**Exercises**
1. Answer these from the passage on learning to fly:
(a) What is the minimum age for a child to begin learning to fly?
(b) Which three kinds of things can help to encourage a love of aviation in children?
(c) What do children need in order to truly appreciate the joy and excitement of flight?
2. Using the passage on learning to fly, explain in one or two sentences why parents of younger children ask how old one has to be to start.
3. Does each statement below agree with the passage on learning to fly? Reply yes or no to each and quote the words that decide it.
(a) Ohio requires a person to be 16 years old to get a temporary permit in a car.
(b) Trips to the airport can deepen children's appreciation of flight.
(c) The longer answer to the question is simpler than the short one.

**Supplied passage**
Content starts
As a flight instructor, I am often asked the question, “How old do you have to be to start learning to fly?” Teens ask this question thinking that they will hear the 15 1/2 years old that is required by the State of Ohio to get a temporary permit in a car. Parents of younger children ask this question in some cases hoping that they can get an enthusiastic youth off of their back, in other cases because they would like to get their child up and flying.

The short answer to the question is that there is no minimum age for a child to begin learning to fly. The longer answer is a bit more complicated and I will attempt to discuss that here.

Kids and Flying

The love of aviation is a tremendous gift to give to your children. There are a number of toys, books, and videos that can help to encourage this love. When they are old enough to understand and not be frightened by the noise, airshows and trips to the airport can also deepen their appreciation of flight. To truly appreciate the joy and excitement of flight, they need a pleasant but memorable experience flying in an aircraft.
Content ends
**Given records**
Content starts
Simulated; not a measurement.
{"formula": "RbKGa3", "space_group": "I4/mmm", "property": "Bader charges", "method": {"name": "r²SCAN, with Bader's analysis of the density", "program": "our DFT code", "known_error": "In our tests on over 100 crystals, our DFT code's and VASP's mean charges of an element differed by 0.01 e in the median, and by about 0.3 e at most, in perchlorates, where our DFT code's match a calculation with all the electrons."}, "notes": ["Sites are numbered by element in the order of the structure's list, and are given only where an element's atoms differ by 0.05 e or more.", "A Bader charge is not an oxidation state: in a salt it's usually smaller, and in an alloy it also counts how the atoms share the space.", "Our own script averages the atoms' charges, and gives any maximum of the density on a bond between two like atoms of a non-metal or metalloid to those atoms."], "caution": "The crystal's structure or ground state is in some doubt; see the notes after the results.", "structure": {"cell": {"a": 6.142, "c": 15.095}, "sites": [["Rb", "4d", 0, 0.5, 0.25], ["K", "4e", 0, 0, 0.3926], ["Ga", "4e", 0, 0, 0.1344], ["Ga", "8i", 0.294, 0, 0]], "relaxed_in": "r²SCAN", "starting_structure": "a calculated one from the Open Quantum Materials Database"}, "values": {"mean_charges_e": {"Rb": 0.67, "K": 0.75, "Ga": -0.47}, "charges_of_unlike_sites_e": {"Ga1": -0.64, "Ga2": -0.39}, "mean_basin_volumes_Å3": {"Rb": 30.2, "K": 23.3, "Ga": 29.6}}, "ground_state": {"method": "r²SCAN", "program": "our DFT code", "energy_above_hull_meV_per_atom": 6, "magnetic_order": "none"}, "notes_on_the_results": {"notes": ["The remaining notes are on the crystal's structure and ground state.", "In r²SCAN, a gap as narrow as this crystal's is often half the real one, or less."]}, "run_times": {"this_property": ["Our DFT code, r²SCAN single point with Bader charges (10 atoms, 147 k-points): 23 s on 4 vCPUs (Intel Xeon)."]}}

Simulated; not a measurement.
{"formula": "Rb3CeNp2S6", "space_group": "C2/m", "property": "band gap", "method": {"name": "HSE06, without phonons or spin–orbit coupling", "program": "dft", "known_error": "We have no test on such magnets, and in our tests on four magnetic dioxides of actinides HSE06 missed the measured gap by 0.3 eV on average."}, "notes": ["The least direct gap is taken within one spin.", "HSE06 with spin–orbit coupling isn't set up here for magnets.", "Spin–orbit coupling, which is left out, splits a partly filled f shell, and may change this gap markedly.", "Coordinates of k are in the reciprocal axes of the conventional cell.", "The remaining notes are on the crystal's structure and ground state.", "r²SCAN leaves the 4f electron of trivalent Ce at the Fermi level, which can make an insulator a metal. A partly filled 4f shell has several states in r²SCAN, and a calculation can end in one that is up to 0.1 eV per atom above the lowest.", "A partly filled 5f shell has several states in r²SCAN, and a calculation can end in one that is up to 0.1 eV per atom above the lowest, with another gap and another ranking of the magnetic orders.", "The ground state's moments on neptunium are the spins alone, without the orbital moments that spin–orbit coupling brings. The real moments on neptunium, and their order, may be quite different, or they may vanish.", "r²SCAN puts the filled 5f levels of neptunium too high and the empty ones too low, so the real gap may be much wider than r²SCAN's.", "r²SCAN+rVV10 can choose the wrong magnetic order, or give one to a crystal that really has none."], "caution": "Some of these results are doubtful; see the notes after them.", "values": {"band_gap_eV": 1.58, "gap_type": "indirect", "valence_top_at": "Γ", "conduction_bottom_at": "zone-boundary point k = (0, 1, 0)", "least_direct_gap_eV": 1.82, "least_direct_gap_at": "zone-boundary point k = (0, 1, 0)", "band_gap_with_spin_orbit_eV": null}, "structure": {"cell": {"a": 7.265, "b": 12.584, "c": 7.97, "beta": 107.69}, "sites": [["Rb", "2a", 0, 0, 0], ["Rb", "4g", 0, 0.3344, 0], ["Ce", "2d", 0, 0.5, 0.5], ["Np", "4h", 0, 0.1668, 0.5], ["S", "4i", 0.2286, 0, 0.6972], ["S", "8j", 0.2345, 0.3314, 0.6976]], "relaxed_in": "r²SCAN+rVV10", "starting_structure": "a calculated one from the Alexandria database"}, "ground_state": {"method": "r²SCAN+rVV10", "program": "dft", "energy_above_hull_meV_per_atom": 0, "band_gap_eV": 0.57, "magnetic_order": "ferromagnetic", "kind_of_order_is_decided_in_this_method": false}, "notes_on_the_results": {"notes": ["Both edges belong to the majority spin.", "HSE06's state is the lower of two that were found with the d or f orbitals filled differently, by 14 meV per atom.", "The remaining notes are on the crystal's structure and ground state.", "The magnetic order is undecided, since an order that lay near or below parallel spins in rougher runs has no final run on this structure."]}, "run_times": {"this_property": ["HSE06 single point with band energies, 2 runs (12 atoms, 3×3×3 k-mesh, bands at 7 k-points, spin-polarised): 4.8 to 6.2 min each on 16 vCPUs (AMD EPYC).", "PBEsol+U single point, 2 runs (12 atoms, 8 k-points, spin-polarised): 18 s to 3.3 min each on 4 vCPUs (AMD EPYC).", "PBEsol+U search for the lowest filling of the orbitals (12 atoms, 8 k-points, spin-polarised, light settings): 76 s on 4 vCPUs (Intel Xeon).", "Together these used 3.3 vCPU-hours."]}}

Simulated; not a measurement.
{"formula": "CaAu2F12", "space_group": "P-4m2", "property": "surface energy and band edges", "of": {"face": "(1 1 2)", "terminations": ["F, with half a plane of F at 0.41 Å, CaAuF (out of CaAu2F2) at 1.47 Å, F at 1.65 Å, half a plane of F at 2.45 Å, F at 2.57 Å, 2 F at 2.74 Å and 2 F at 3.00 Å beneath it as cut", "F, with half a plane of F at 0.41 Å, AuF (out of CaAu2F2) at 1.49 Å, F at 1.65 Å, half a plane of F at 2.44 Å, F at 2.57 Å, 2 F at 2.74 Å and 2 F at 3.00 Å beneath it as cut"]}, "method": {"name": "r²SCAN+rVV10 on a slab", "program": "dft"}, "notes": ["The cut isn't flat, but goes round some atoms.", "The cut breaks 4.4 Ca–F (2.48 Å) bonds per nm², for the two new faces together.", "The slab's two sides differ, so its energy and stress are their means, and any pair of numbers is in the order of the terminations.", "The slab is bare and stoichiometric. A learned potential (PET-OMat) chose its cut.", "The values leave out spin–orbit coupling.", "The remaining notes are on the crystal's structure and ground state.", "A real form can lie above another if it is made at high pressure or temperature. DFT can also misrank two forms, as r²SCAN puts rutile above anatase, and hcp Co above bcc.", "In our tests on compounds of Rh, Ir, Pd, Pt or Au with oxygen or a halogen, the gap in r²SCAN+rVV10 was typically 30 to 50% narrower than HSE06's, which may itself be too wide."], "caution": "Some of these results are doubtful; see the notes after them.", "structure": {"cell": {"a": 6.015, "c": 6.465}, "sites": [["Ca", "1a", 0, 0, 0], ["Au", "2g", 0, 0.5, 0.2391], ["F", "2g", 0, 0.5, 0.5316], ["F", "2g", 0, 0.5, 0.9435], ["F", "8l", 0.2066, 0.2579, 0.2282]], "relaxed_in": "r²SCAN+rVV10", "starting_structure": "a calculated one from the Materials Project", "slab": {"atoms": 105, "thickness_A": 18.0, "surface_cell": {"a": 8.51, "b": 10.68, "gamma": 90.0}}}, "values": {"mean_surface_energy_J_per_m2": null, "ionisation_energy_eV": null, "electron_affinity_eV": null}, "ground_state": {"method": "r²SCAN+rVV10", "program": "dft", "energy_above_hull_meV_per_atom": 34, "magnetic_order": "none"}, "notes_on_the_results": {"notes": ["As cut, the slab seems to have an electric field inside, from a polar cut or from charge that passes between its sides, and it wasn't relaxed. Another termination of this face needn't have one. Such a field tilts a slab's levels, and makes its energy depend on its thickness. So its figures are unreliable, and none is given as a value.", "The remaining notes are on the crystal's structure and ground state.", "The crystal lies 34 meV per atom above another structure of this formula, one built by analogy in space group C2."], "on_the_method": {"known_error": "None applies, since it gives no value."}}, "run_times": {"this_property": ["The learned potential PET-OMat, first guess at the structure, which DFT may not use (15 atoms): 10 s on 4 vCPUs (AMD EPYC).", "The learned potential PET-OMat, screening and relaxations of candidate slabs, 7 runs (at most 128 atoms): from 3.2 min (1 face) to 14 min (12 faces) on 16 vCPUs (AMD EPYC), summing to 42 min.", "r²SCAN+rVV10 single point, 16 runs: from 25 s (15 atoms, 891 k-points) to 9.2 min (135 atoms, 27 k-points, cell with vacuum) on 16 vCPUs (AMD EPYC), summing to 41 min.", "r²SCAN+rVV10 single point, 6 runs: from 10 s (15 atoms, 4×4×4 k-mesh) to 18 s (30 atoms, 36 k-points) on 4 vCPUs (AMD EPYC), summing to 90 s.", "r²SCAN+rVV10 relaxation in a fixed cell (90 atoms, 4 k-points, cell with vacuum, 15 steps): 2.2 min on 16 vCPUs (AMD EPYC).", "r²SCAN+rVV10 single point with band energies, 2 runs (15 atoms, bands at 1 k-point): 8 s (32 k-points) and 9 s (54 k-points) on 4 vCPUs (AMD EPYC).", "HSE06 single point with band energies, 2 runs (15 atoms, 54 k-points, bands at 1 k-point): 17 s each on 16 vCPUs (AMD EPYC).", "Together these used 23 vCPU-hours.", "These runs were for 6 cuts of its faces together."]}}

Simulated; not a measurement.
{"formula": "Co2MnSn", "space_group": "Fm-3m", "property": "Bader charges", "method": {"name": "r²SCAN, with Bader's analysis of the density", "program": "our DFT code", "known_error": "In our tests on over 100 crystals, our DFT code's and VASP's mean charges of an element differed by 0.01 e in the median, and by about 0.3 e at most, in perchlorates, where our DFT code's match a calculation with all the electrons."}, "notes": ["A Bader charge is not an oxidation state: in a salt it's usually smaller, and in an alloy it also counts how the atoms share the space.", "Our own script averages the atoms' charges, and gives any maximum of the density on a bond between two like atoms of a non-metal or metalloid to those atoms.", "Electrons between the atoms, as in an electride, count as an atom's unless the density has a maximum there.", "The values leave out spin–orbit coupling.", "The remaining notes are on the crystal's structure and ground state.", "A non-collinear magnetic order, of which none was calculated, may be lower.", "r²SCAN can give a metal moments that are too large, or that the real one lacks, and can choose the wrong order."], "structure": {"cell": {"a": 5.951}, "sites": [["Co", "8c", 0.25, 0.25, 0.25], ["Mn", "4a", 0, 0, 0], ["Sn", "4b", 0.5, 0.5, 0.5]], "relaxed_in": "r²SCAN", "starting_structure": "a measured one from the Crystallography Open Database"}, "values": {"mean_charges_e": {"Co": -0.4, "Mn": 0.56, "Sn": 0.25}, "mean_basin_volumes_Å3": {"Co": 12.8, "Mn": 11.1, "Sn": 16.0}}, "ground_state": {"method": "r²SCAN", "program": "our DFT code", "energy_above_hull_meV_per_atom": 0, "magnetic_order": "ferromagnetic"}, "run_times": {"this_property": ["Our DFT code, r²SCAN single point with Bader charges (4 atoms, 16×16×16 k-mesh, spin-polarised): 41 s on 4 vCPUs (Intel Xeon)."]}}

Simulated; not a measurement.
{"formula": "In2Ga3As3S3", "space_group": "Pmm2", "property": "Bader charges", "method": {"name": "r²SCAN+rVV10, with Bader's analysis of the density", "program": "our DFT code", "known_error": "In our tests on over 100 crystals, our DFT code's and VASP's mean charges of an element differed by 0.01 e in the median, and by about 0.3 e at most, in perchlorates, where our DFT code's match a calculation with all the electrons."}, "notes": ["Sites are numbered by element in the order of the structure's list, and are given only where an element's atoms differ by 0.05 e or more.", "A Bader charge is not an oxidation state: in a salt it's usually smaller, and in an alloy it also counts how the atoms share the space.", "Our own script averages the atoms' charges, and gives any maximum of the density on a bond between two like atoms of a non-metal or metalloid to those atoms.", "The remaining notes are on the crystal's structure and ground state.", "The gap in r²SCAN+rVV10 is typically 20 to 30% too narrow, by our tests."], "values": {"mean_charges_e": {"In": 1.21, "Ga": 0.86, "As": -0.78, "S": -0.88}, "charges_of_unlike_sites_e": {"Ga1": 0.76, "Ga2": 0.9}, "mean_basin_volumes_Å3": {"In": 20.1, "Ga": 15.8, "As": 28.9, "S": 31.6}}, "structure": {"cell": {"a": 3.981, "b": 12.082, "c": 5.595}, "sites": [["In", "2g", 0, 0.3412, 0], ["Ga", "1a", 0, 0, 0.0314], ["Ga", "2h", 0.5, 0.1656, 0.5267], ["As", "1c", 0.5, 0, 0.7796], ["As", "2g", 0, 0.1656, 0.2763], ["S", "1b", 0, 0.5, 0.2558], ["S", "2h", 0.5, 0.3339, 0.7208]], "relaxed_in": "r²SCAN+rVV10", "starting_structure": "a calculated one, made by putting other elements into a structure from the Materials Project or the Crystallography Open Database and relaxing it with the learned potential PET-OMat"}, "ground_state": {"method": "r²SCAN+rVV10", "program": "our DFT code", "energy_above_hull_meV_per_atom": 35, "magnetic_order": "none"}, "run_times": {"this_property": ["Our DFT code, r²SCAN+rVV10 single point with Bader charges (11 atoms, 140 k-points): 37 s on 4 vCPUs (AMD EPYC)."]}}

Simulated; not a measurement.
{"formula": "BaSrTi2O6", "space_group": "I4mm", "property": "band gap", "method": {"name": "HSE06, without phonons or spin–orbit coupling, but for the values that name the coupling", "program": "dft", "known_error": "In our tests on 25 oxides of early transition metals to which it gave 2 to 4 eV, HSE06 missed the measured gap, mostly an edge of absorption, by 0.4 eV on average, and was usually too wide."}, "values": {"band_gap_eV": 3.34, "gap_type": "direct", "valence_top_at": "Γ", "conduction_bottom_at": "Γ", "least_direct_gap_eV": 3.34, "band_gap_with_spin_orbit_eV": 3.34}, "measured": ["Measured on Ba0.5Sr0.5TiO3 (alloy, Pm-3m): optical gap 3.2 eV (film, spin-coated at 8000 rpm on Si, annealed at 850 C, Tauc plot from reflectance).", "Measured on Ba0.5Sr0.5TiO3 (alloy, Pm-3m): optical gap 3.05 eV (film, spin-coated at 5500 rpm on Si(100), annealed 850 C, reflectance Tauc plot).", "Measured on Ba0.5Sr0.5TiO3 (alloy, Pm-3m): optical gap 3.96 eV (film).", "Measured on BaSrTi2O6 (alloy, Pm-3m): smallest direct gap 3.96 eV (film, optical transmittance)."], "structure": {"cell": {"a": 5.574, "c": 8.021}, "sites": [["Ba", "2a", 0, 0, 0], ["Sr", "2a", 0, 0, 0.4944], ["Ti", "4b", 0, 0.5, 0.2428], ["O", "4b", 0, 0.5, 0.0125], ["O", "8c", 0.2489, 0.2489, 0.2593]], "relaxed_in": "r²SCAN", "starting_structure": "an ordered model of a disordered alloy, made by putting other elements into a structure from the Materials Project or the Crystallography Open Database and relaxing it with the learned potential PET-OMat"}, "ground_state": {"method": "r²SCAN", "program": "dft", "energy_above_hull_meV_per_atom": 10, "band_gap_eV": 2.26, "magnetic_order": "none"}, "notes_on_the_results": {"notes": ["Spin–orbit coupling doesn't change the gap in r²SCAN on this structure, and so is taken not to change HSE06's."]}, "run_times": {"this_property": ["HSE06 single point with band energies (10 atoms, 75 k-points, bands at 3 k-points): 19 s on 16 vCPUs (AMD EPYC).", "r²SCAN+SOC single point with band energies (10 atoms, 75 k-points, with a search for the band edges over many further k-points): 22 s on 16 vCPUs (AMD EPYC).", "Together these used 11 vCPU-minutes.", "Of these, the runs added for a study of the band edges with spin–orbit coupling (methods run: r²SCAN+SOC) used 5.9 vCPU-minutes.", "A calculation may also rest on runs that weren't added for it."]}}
Content ends
**Answer set**
1.
(a) There is no minimum age.
(b) Toys, books, and videos.
(c) A pleasant but memorable experience flying in an aircraft.

2. Some parents hope to get an enthusiastic youth off of their back. Others ask because they would like to get their child up and flying.

3.
(a) No: "the 15 1/2 years old that is required by the State of Ohio to get a temporary permit in a car"
(b) Yes: "airshows and trips to the airport can also deepen their appreciation of flight"
(c) No: "The longer answer is a bit more complicated"